U.S. Coast Guard shows off record drug seizures under Operation Pacific Viper. | White House photo.

In what officials are calling the largest drug offload in U.S. Coast Guard history, crews in Florida on Saturday unloaded 76,140 pounds of cocaine and marijuana seized during a series of operations in the Eastern Pacific and Caribbean. The record-breaking haul — worth an estimated $473 million — underscores the Trump administration’s intensifying crackdown on foreign cartels through its new counter-narcotics initiative, Operation Pacific Viper.

The shipment included 61,740 pounds of cocaine and 14,400 pounds of marijuana, intercepted during 19 separate smuggling operations. Crews detained 34 suspected traffickers and removed what authorities estimate to be 23 million lethal doses of cocaine—enough to fatally overdose the entire population of Florida.

“This is a stark warning to drug cartels,” said Rear Adm. Adam Chamie, commander of Coast Guard District Seven. “The potential 23 million lethal doses seized represent the very real threat these cartels pose to our communities. The size of this shipment shows just how big the problem is, and how critical it is that we fight it at its source.”

The interdictions were anything but routine. Coast Guard cutters, tactical teams, a helicopter squadron, and even the Navy’s USS Cole were deployed in sweeping operations that also involved a Royal Netherlands Navy ship. Eleven high-speed “go-fast” vessels were stopped, often after multi-day pursuits on the open sea. Among the largest hauls were 8,800 pounds of cocaine seized near the Galápagos Islands in June and another 9,160 pounds near Socorro Island, Mexico, in July.

Officials hailed the bust as a milestone in President Trump’s broader strategy to combat the flow of drugs into the United States. Homeland Security called it a “historic partnership” that brings overwhelming naval and Coast Guard power to international waters, where 80 percent of successful drug interdictions occur. By pushing operations far offshore, the administration is attempting to choke supply lines before they can ever reach American neighborhoods.

“Cartels have long used maritime routes to flood our country with narcotics,” said Captain John McWhite of the cutter Hamilton, whose crew was central to the operation. “This mission proved that when we bring the full weight of U.S. and allied forces to bear, we can stop them in their tracks.”

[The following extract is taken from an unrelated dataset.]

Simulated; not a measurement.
{"material": "amorphous Hf₀.₆Si₀.₄O₂ on 4H-SiC", "family": "amorphous insulators on GaN and silicon carbide", "design": {"channel": "4H-SiC", "host": "Hf", "guest": "Si", "share": 0.4, "nitrogen": 0}, "what": "one cell of amorphous Hf₀.₆Si₀.₄O₂", "formula": "Hf21O70Si14", "method": "Quenched from the melt with the learned potential PET-MAD, which also gave the vibrations, and relaxed with its cell in r²SCAN (our DFT code). The gap with vibrations is from one snapshot, so its difference from the gap at rest is noisy. A gap is at Γ. It passes over one filled level for every 20 anions, and up to as many empty ones that are spread over fewer than ten atoms. The optical permittivity is from r²SCAN in VASP.", "check_against_measurements": {"summary": "Barriers for holes were compared with 18 photoemission values from three groups, mostly of simple oxides on GaN. A change of insulator within one group's values was 0.63 eV off, against 1.03 eV for predicting no change, but among the metal oxides alone it was hardly better than predicting no change. Barriers for electrons failed the same check (1.6 eV off, no better than no change), and oxynitrides, the interface's own dipole and the other properties are unchecked.", "properties": {"barrier for holes": {"bar": "missed, with an error in a change of 0.63 eV, where 0.5 was allowed and predicting no change gives 1.03", "least_change_taken_as_resolved": "0.65 eV"}}, "failed": {"barrier for electrons": "an error in a change of 1.63 eV, against a bar of 0.50 and 1.60 for predicting no change"}}, "caveats": ["The hybrid's gaps of these glasses can miss those of real films by about 2 eV either way. Silica's is 9.9 eV against a measured 8.9 (Afanas'ev and Stesmans, 2000), and MgO's barriers on GaN are 2.3 eV for holes and 0.1 for electrons, against a measured 1.2 and 2.8 (Supardan and colleagues, 2019)."], "caution": "Some of these results are doubtful; see the notes after them.", "quench_ps": 13.8, "partly_crystallised": false, "density_g_cm3": 6.042, "optical_permittivity_zz": 3.193, "gap_ev": {"r2scan": 5.042, "hse06": 6.182, "dielectric_dependent_pbe0": 7.584, "dielectric_dependent_pbe0_with_vibrations": 7.443}, "cations": {"Hf": {"anions_around": 6.143, "median_bond_angstrom": 2.113}, "Si": {"anions_around": 4.0, "median_bond_angstrom": 1.627}}, "largest_force_left_ev_angstrom": 0.032, "structure_from_learned_potential": {"lattice_angstrom": [[11.315, 0.0, 0.0], [0.0, 11.315, 0.0], [0.0, 0.0, 11.315]], "sites_fractional": [["Hf", 0.1609, 0.2907, 0.6243], ["O", 0.9059, 0.8597, 0.7208], ["Hf", 0.2777, 0.8157, 0.0347], ["Si", 0.0299, 0.3271, 0.8722], ["Hf", 0.748, 0.67, 0.4292], ["O", 0.3534, 0.183, 0.5301], ["O", 0.0964, 0.208, 0.9145], ["Si", 0.8526, 0.7639, 0.8137], ["Si", 0.1603, 0.9555, 0.3948], ["O", 0.6127, 0.6448, 0.5504], ["Si", 0.0334, 0.693, 0.1493], ["O", 0.5726, 0.3288, 0.1913], ["O", 0.5256, 0.1741, 0.6919], ["O", 0.714, 0.1463, 0.8062], ["O", 0.4886, 0.554, 0.2292], ["O", 0.0944, 0.2514, 0.1976], ["O", 0.6277, 0.7056, 0.0445], ["Hf", 0.3834, 0.0725, 0.1032], ["O", 0.1107, 0.6166, 0.2499], ["O", 0.2403, 0.9848, 0.0147], ["O", 0.3413, 0.6931, 0.1532], ["Hf", 0.1995, 0.2864, 0.0658], ["O", 0.6889, 0.7284, 0.2719], ["Hf", 0.6209, 0.59, 0.9004], ["Hf", 0.2958, 0.2035, 0.3611], ["O", 0.5413, 0.1301, 0.0524], ["Si", 0.4183, 0.9457, 0.3961], ["O", 0.4345, 0.8918, 0.1101], ["O", 0.2556, 0.4463, 0.0994], ["O", 0.7443, 0.3139, 0.624], ["O", 0.7721, 0.497, 0.9212], ["O", 0.0468, 0.0165, 0.4633], ["O", 0.9225, 0.6096, 0.1003], ["O", 0.9739, 0.3457, 0.586], ["Hf", 0.9533, 0.5032, 0.6801], ["O", 0.7135, 0.0006, 0.3569], ["O", 0.4704, 0.4598, 0.5214], ["Si", 0.3361, 0.4718, 0.4757], ["Hf", 0.7238, 0.3179, 0.8272], ["O", 0.7134, 0.1711, 0.2105], ["O", 0.0649, 0.6016, 0.5963], ["O", 0.3243, 0.2215, 0.1845], ["Hf", 0.5117, 0.7479, 0.1919], ["Hf", 0.8663, 0.4512, 0.0659], ["O", 0.5202, 0.9714, 0.4936], ["Hf", 0.5914, 0.785, 0.665], ["O", 0.1188, 0.1216, 0.6918], ["O", 0.4985, 0.6526, 0.7842], ["Hf", 0.0133, 0.9905, 0.6406], ["O", 0.2486, 0.663, 0.7426], ["O", 0.9196, 0.675, 0.4139], ["O", 0.9035, 0.127, 0.621], ["O", 0.4575, 0.8215, 0.3393], ["Si", 0.6636, 0.9721, 0.4843], ["Si", 0.774, 0.0377, 0.2344], ["O", 0.2893, 0.9485, 0.4604], ["O", 0.2737, 0.5939, 0.4186], ["O", 0.357, 0.7944, 0.888], ["O", 0.9541, 0.6549, 0.7974], ["O", 0.7126, 0.4887, 0.171], ["Si", 0.3734, 0.7264, 0.7642], ["O", 0.1391, 0.829, 0.3369], ["O", 0.7189, 0.2885, 0.0097], ["O", 0.8913, 0.3585, 0.2182], ["Si", 0.5706, 0.4711, 0.146], ["Hf", 0.0989, 0.7482, 0.7242], ["O", 0.8516, 0.2437, 0.4207], ["O", 0.3128, 0.1793, 0.9705], ["O", 0.9486, 0.7997, 0.1922], ["O", 0.8977, 0.3318, 0.8158], ["O", 0.736, 0.9443, 0.1357], ["Hf", 0.0187, 0.1718, 0.3269], ["O", 0.0932, 0.8225, 0.5665], ["Hf", 0.749, 0.3472, 0.3042], ["Hf", 0.7925, 0.7809, 0.1121], ["O", 0.418, 0.8009, 0.6518], ["Hf", 0.2203, 0.0775, 0.8418], ["O", 0.4135, 0.0569, 0.3015], ["Hf", 0.2874, 0.5453, 0.2338], ["O", 0.6106, 0.9443, 0.7379], ["O", 0.8493, 0.8032, 0.9488], ["O", 0.8052, 0.5475, 0.6107], ["Si", 0.863, 0.2512, 0.5675], ["O", 0.3499, 0.033, 0.7335], ["O", 0.248, 0.4295, 0.5758], ["Si", 0.6357, 0.0806, 0.708], ["O", 0.3253, 0.3902, 0.352], ["O", 0.1393, 0.2445, 0.4463], ["O", 0.7087, 0.8394, 0.5211], ["O", 0.9111, 0.062, 0.2446], ["O", 0.1227, 0.7313, 0.0452], ["O", 0.7188, 0.7145, 0.7841], ["O", 0.2967, 0.2457, 0.7399], ["Hf", 0.634, 0.4711, 0.5881], ["O", 0.1753, 0.0661, 0.3003], ["O", 0.5341, 0.4804, 0.01], ["Hf", 0.0923, 0.6875, 0.434], ["O", 0.6133, 0.4446, 0.7656], ["O", 0.6971, 0.0749, 0.5759], ["O", 0.7117, 0.4787, 0.4126], ["Si", 0.6308, 0.2237, 0.1016], ["O", 0.025, 0.3963, 0.9983], ["O", 0.125, 0.9153, 0.7857], ["Si", 0.3859, 0.156, 0.6692], ["O", 0.0992, 0.3977, 0.7686]]}, "structure_after_r2scan": {"lattice_angstrom": [[11.379, 0.403, -0.004], [0.403, 11.341, 0.086], [-0.004, 0.086, 11.219]], "sites_fractional": [["Hf", 0.1557, 0.2849, 0.6156], ["O", 0.9085, 0.8611, 0.7267], ["Hf", 0.2701, 0.8199, 0.0374], ["Si", 0.0286, 0.3196, 0.8744], ["Hf", 0.7531, 0.6651, 0.4372], ["O", 0.3272, 0.1828, 0.5258], ["O", 0.1105, 0.2072, 0.9216], ["Si", 0.8501, 0.7657, 0.8141], ["Si", 0.1604, 0.9624, 0.3933], ["O", 0.6038, 0.6476, 0.5497], ["Si", 0.0332, 0.6944, 0.1451], ["O", 0.5701, 0.3288, 0.1907], ["O", 0.5154, 0.1719, 0.6696], ["O", 0.6953, 0.1479, 0.8037], ["O", 0.4909, 0.551, 0.2297], ["O", 0.1241, 0.2704, 0.2049], ["O", 0.6312, 0.7046, 0.0471], ["Hf", 0.3916, 0.0651, 0.1019], ["O", 0.1141, 0.6199, 0.2479], ["O", 0.2355, 0.9909, 0.0235], ["O", 0.3382, 0.6962, 0.1574], ["Hf", 0.2162, 0.2935, 0.0584], ["O", 0.6905, 0.7242, 0.2737], ["Hf", 0.63, 0.595, 0.9002], ["Hf", 0.2809, 0.2089, 0.3459], ["O", 0.5494, 0.1192, 0.0649], ["Si", 0.4187, 0.9426, 0.3964], ["O", 0.4349, 0.8838, 0.106], ["O", 0.2658, 0.4522, 0.0927], ["O", 0.7419, 0.3185, 0.6268], ["O", 0.7825, 0.491, 0.9257], ["O", 0.0512, 0.0273, 0.4683], ["O", 0.9271, 0.6076, 0.1051], ["O", 0.9674, 0.3468, 0.5893], ["Hf", 0.9557, 0.5126, 0.6733], ["O", 0.7393, 0.9885, 0.3631], ["O", 0.4636, 0.4579, 0.5266], ["Si", 0.3292, 0.4689, 0.4787], ["Hf", 0.7254, 0.3124, 0.8309], ["O", 0.7136, 0.169, 0.2221], ["O", 0.0673, 0.6056, 0.5964], ["O", 0.3399, 0.2242, 0.1766], ["Hf", 0.5109, 0.7396, 0.1942], ["Hf", 0.8756, 0.4528, 0.0721], ["O", 0.5279, 0.9671, 0.4857], ["Hf", 0.5844, 0.789, 0.664], ["O", 0.1151, 0.1234, 0.6955], ["O", 0.5005, 0.6672, 0.7917], ["Hf", 0.0157, 0.9944, 0.6438], ["O", 0.2536, 0.665, 0.7426], ["O", 0.922, 0.6751, 0.4119], ["O", 0.8976, 0.1298, 0.6307], ["O", 0.4583, 0.8163, 0.3415], ["Si", 0.6721, 0.9653, 0.484], ["Si", 0.7884, 0.0363, 0.2386], ["O", 0.2898, 0.9478, 0.4594], ["O", 0.2691, 0.5954, 0.4203], ["O", 0.343, 0.8066, 0.8849], ["O", 0.9533, 0.6519, 0.7979], ["O", 0.7147, 0.4783, 0.1704], ["Si", 0.3692, 0.7351, 0.7636], ["O", 0.1374, 0.837, 0.3382], ["O", 0.7102, 0.2785, 0.0105], ["O", 0.8969, 0.3377, 0.2205], ["Si", 0.5728, 0.4683, 0.1425], ["Hf", 0.0958, 0.7473, 0.728], ["O", 0.852, 0.244, 0.4243], ["O", 0.3265, 0.1707, 0.9642], ["O", 0.9447, 0.8005, 0.1913], ["O", 0.8975, 0.2981, 0.8334], ["O", 0.7446, 0.9516, 0.1378], ["Hf", 0.0137, 0.1921, 0.3121], ["O", 0.0889, 0.8233, 0.5689], ["Hf", 0.7458, 0.3422, 0.3043], ["Hf", 0.7876, 0.7833, 0.1172], ["O", 0.4107, 0.8065, 0.6482], ["Hf", 0.2239, 0.0724, 0.843], ["O", 0.4077, 0.0527, 0.2992], ["Hf", 0.2895, 0.5458, 0.2313], ["O", 0.6037, 0.9457, 0.7369], ["O", 0.8422, 0.7993, 0.951], ["O", 0.8056, 0.5542, 0.5976], ["Si", 0.8628, 0.2552, 0.5713], ["O", 0.3518, 0.0299, 0.7289], ["O", 0.2388, 0.4246, 0.5737], ["Si", 0.6283, 0.0799, 0.703], ["O", 0.3237, 0.391, 0.3521], ["O", 0.1238, 0.2545, 0.4372], ["O", 0.7139, 0.8302, 0.5272], ["O", 0.9216, 0.0682, 0.24], ["O", 0.1198, 0.7346, 0.0404], ["O", 0.721, 0.7167, 0.7813], ["O", 0.2889, 0.2423, 0.7392], ["Hf", 0.6267, 0.4753, 0.5865], ["O", 0.1713, 0.0707, 0.2948], ["O", 0.5398, 0.4881, 0.0059], ["Hf", 0.093, 0.695, 0.4327], ["O", 0.6219, 0.456, 0.7682], ["O", 0.6988, 0.067, 0.5753], ["O", 0.7065, 0.4733, 0.4128], ["Si", 0.6299, 0.2168, 0.1068], ["O", 0.0296, 0.3956, 0.9974], ["O", 0.1259, 0.9134, 0.7865], ["Si", 0.3773, 0.153, 0.6623], ["O", 0.085, 0.3942, 0.7673]]}, "notes_on_the_results": {"known_limit": "Against 12 measured cases on GaN and SiC, ten of this method's conduction edges were within about 0.8 eV, as often high as low. MgO's was about 3 eV too low, and that of an oxide of Al and Ti 1.5 eV too high. So a change in the barrier for electrons between insulators was no better than predicting none. "}, "run_times": ["r²SCAN and HSE06 on the channel's crystal in our DFT code (8 atoms): 8 s on 16 vCPUs (Intel Xeon).", "melt, quench and vibrations of the glass with PET-MAD, 6 runs (105 atoms): 1,187 to 1,259 s each on 4 vCPUs (Intel Xeon).", "r²SCAN relaxation of the glass in our DFT code, 6 runs (105 atoms): 178 to 429 s each on 16 vCPUs (AMD EPYC, Intel Xeon).", "levels of the glass in our DFT code, once with HSE06 and twice with dielectric-dependent PBE0, 6 runs (105 atoms): 356 to 573 s each on 16 vCPUs (AMD EPYC, Intel Xeon).", "melt and quench of the insulator on the channel with PET-MAD, 10 runs (279 atoms): 762 to 1,718 s each on 16 vCPUs (AMD EPYC, Intel Xeon).", "r²SCAN relaxation of the stack in our DFT code, 10 runs (375 atoms): 194 to 425 s each on 16 vCPUs (AMD EPYC, Intel Xeon)."]}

The Justice Department and DEA credited the operation to a Trump directive calling for increased U.S. military involvement in the Caribbean and Gulf of Mexico. Officials emphasized that the administration’s approach reflects a shift in strategy: rather than waiting for shipments to near U.S. shores, interdictions are now focused on aggressive forward deployment in cartel hot zones.

For a nation still reeling from the opioid crisis and a rising toll of drug overdoses, the historic offload is being cast as both a victory and a warning. The size of the seizure highlights the scale of the threat facing the United States, while also sending a message that the Trump administration is willing to mobilize military and law enforcement resources at unprecedented levels to stop it.